Still need to update the Tour photos…

But it was time to update the Equipment List.

Much of the text that we had there (and some of it still is there) was written in the first year of our store, some 4 years ago.

I had included stuff like This Magazines Award and That Magazines Award.

I thought I was sceptical at that time of the Reviewer community… hah! Now it is all but ludicrous.

I can just see the budding reviewer as a child on career day…

Politician? Reviewer? Politician? Reviewer?

Hey, at least it keeps them away from the nukes.

We try hard to ignore that part of the industry… really we do.

The equipment page was fun to redo – we have some cool stuff here – and some cool pics:

Audio Aero Capitole amplifier
Audio Aero Capitole amplifier. The colors! More larger pics

The text describng our equipment here has a ways to go – to sort of migrate from the advertising copy approach which we kind of cut and pasted from various manufacturer’s copy to the “What Neli and Mike Think” approach.

For example:


Our Kharma Mini Exquisite loudspeaker. More larger pics.

What we say now is:

“The best 2-way speaker technically and perhaps the most magical 2-way as well.

Ours here, pictured at left, are in aubergine – which is kind of like an eggplant purple. Subtly hallucinogenic – just like the way they sound.

That 1.0 inch diamond tweeter provides an amazing amount of resolution, seemingly much more than the 3/4 inch, and it just seems to be able to project the music from the speaker into the listener’s head.”

This is all to say that the speaker functions excellently in a technical sense from the perspective of a listener compared to all other 2-way loudspeakers (for the sake of argument please ignore the ‘stone knives and bearskins’ that J.A. et. al. use to measure sound quality).
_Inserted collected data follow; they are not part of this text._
These calculated values have been blurred a little, so none is exact.

Entry for iron sitting on aluminum or gallium sites where the Al0.25Ga0.75As layer meets the underlying GaAs(001) (1.56×10¹⁴ per cm²): approximate HSE06 hybrid DFT energy to transfer the dopant from the GaAs interior to the interface = 0.00 eV.
For the E(d = 4.77 Å) − E(nearest pair) for q = -1 (lowest found) for Sr_Hf-F_O in baddeleyite-type hafnium oxide, the approximate r2SCAN meta-GGA value is about 0.65 eV.
For a system consisting of the Sb2S3(101)/LiF(100) interface, the approximate r²SCAN+rVV10 with HSE06 band edges valence band offset ΔEv (positive if lower in LiF) is 3.26 eV.
The charge-state transition level (2+/+) referenced to the VBM that approximate HSE06 hybrid DFT assigns to V_O-Ga_Hf in ordered Hf0.5Zr0.5O2 (Pc, #7, an ordered alloy) is about 0.21 eV.
The approximate HSE06 hybrid DFT functional places the metastable charge-state transition level (-/2-) under the CBM for Zr_La-Si_La in hexagonal lanthanum oxide (P-3m1, #164) (remark: the host may rearrange around Si_La–Zr_La(-2)) at 0.65 eV.
With approximate HSE06 hybrid DFT, the metastable charge-state transition level (7+/6+) under the CBM for C on O's site next to S on O's site in monoclinic HfO2 (P21/c) (remark: C_O–S_O(+6) may not be converged; a level of C_O–S_O may be missing) is 5.9 eV.
[approximate r2SCAN meta-GGA] The segregation energy at the most favourable site for Br dissolved in Ru at 500 K is about -2.08 eV.
With approximate r²SCAN with HSE06 band edges, the Schottky barrier to the valence band for Pd2Ge/GaN(0001) (remark: this method failed its lab check) is 2.02 eV.
The highest solute-jump saddle-point energy Esp obtained with approximate HSE06 hybrid DFT for diffusion of the Mg_Sn-V_Sn complex in rutile tin dioxide (q = -6) (remark: r2SCAN's barrier changed by -0.51 eV from the smaller supercell to the larger, so it may not be converged in the cell's size; The guest and the vacancy have formal charges of one sign, so they may repel, and be kept together only by the definition; In r2SCAN a form with the empty site further from the guest, or the host further rearranged, lies up to 1.0 eV below the lowest compact form; In r2SCAN, at the lowest form, a mostly filled level lies 0.35 eV above the host's conduction edge, so with that method's gap the defect may not hold this charge there) is about 1.94 eV.
The approximate r2SCAN meta-GGA binding energy (As_Si^- + Hf_Si^0 -> (As_Si-Hf_Si)^-, isolated defects minus complex) for Hf_Si-As_Si in low quartz (silica) (remark: As_Si–Hf_Si(-1) has rearranged away from the named sites; the host may rearrange around As_Si–Hf_Si(-1)) is 1.0 eV.
According to approximate HSE06 hybrid DFT, the binding energy (Fermi energy at the conduction band edge, isolated defects minus complex) for Y_Zr-La_Zr in ordered Hf0.5Zr0.5O2 (Pc, #7, an ordered alloy) equals about -0.2 eV.
Note on As on N's site next to Sc on Ga's site in wurtzite GaN (P63mc): E(d = 3.23 Å) − E(nearest pair) for q = 0 (lowest found) with approximate r2SCAN meta-GGA is about -0.6 eV.
For the W_sep for Sr2PdO3(001)/tetragonal ZrO2(100), the approximate r²SCAN+rVV10 value is 1.6 J/m².

Estimated by a model fitted to DFT

P4/mmm FePt(101) grown on Fm-3m LaMg3(100) was studied in ML-estimated r²SCAN+rVV10, where its W_sep equals 3 J m⁻².

F-43m Li2AgSb(100) on P4mm BaTiO3(100) was studied in ML-estimated r²SCAN+rVV10, where its W_sep equals 1.4 J m⁻².

I41md NbP(001) grown on Pbam Pb3O4(100) was studied in ML-estimated r²SCAN+rVV10 (remark: this method failed a lab check: work of separation), where its W_sep equals 3.4 J m⁻².

P4/nmm TaMoN(001) on R-3m RbLaSe2(10-14) was studied in ML-estimated r²SCAN+rVV10 (remark: this method failed a lab check: work of separation), where its W_sep equals 0.9 J m⁻².

P6/mmm LaGa2(0001) grown on P6/mmm YGa2(10-11) was studied in ML-estimated r²SCAN+rVV10, where its W_sep equals 2.2 J m⁻².

P42/mnm TiO2(100) grown on R-3m RbNdSe2(10-14) was studied in ML-estimated r²SCAN+rVV10, where its W_sep equals 0.7 J m⁻².

Within ML-estimated r²SCAN+rVV10, Cmcm NbB(111) grown on R-3 ZnPtF6(01-12) (remark: this method failed a lab check: work of separation) is found to have a W_sep of 2.5 J m⁻².

Pnma PdGe(101) on P4/mmm NbRu(110) was studied in ML-estimated r²SCAN+rVV10, where its W_sep equals 3.8 J m⁻².

I4/mmm OsAl2(001) grown on F-43m YNiBi(100) was studied in ML-estimated r²SCAN+rVV10, where its W_sep equals 2.3 J m⁻².

Within ML-estimated r²SCAN+rVV10, Fd-3m MgCu2(110) on P-4m2 AlInAs2(112) [zincblende (110)] (remark: this method failed a lab check: work of separation) is found to have a W_sep of 1.8 J m⁻².

Fm-3m ZrN(100) on P42/nmc Nb4O5(101) was studied in ML-estimated r²SCAN+rVV10, where its W_sep equals 2.1 J m⁻².

Cu3Au(111)/ZrO2(110) (polar orthorhombic hafnia structure) was studied in ML-estimated r²SCAN+rVV10 (remark: this method failed a lab check: a work of adhesion's change between two substrates), where its W_sep equals 1.2 J m⁻².

P63/mcm Zr5Al3C(10-10) grown on I4/mcm BaTe2(112) was studied in ML-estimated r²SCAN+rVV10 (remark: this method failed a lab check: work of separation), where its W_sep equals 1.8 J m⁻².

Fm-3m PtIn2(111) grown on P4/mmm TaRu(111) was studied in ML-estimated r²SCAN+rVV10, where its W_sep equals 3.8 J m⁻².

Within ML-estimated r²SCAN+rVV10, Im-3m W(100) grown on Pm-3m NbIr3(100) is found to have a W_sep of 6.2 J m⁻².

Within ML-estimated r²SCAN+rVV10, Immm Na2PtO2(001) grown on R3m MoS2(0001) is found to have a W_sep of 0.5 J m⁻².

It also is trying to say that there is something going on that is hard to describe, but revelatory and pleasurable – that the mind, while focused on and enjoying the very high resolution of the one inch diamond tweeter, is penetrated on other levels which at this time there are no words for.

So we call it magic. Or hallucinogenic. Or “don’t know what it is but I like it”.
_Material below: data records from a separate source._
Machine-learning estimates, not calculations

When a substitutional iron dopant next to an interstitial chromium atom in diamond (carbon) is calculated with ML-HSE06 (remark: shallow levels aren't counted), the trap level E<sub>t</sub> − E<sub>v</sub> (-/0) is 4.76 eV.
We ran surrogate HSE06 on a substitutional lanthanum impurity at the indium site next to a substitutional magnesium impurity at the indium site in cubic indium(III) oxide and found that its binding energy (isolated defects minus complex) for La<sub>In</sub>[0] + Mg<sub>In</sub>[-] → (La<sub>In</sub>-Mg<sub>In</sub>)[-] is 0.09 eV.
We ran ML-estimated HSE06 on a substitutional silicon impurity at the cerium site next to an interstitial manganese atom in ceria (cerium dioxide) and found that its binding energy (isolated defects minus complex) for Si<sub>Ce</sub>[0] + Mn<sub>i</sub>[2+] → (Si<sub>Ce</sub>-Mn<sub>i</sub>)[2+] is 1.45 eV.
When a substitutional gold dopant next to a substitutional platinum dopant in silicon (Si) is calculated with ML-predicted HSE06, the binding energy (isolated defects minus complex) for Au<sub>Si</sub>[0] + Pt<sub>Si</sub>[0] → (Au<sub>Si</sub>-Pt<sub>Si</sub>)[0] is 1.48 eV.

These calculated values have been blurred a little, so none is exact

With approximate HSE06, we obtain for the B_Si-O_i pair in 4H-SiC in P63mc (remark: B_Si–O_i can rearrange into a lower defect) a neutral-state association energy of 2.38 eV. Calculations on strontium replacing a hafnium atom next to strontium on the hafnium site in Hf0.5Zr0.5O2 in hafnia's polar orthorhombic form, with Hf and Zr in alternate (001) planes with approximate HSE06 (remark: Sr_Hf–Sr_Hf(-4) can rearrange into a lower defect) yield a complex binding energy, Sr_Hf(-2) + Sr_Hf(-2) → Sr_Hf–Sr_Hf(-4) of -0.46 eV. With approximate HSE06, we obtain for a complex of C at an O site and Ti substituting for Hf in polar orthorhombic HfO2 a binding energy of the complex formed via C_O(-2) + Ti_Hf(-2) → C_O–Ti_Hf(-4) of -0.99 eV.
Estimated by a model fitted to DFT

We ran ML-estimated r²SCAN+rVV10 on cubic Ni3Ge(111)/body-centered cubic Nb(110) and found that its interface separation energy is 4.35 J m-2.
Estimated by a model fitted to DFT

Q: What does ML-estimated r²SCAN+rVV10 give for C2/m NbAs2(20-1) on Cccm SrGa2Te4(110) (remark: this method failed a lab check: work of separation)?
A: The work of interfacial separation is 0.8 J m-2.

It would be easy to kind of cop out and borrow lots of terminology from some religion or another, or Terrence McKenna, or New Age Hermetics, or…. .or Cheech and Chong.

But, although once in awhile borrowing phases from Star Trek TOS (which is simultaneously both tongue in cheek and strangely technically relevent), we try to avoid letting the ‘magic’ of muscial experience be drowned by the hyperbole, nomenclature, stifling hierarchical bureaucracy or consensual irrelevancies of these other pursuits.

We have our own hyperbole and consensual irrelevancies, thank you.

Oops, got side-tracked.

So, trying to explain each component we have here in a few words to someone checking out the list to see if we have something worthwhile listening to… What to say. What to say.

If they are just looking around at various dealers to hear what has received rave reviews – well, that is not going to narrow the list at all. Everything sounds great, haven’t you heard?

So, hopefully just putting down what we think is going on, in halting English, putting it out there – exposing our stumbling around in the dark, for everyone to see, as we try to figure out just WHAT this speaker, and a few other components here and there, do that is so darn AMAZING – that this will tempt people into comimg here to hear and experience the whatever-the-heck-it-is for themselves.

[Oh, and now I see in the TAS we just got that Wayne Garcia just raved the Mini Exquisites. Don’t know whether to giggle or scream. So I guess I’ll just go to bed. G’night everybody.]

[P.S. Hope everyone had a peaceful night. The problem with a rave reviews from most reviewers is that it puts a potentially really great speaker or component on the same level as all the mediocre speakers and components that the reviewer also gave rave reviews to.

Yes, many dealers just point to the recommended lists in Stereophile and TAS and grunt a little – and so random raves do spread the sales around to a wide variety of products – but it does a disservice to the consumer interested in the sound of their equipment. Why must this industry treat audiophiles like ‘marks’ at a carnival – like they were just wallets and purses with credit cards for arms, industry sanctioned ‘recommeded lists’ for eyes, and without any ears? We can do better.]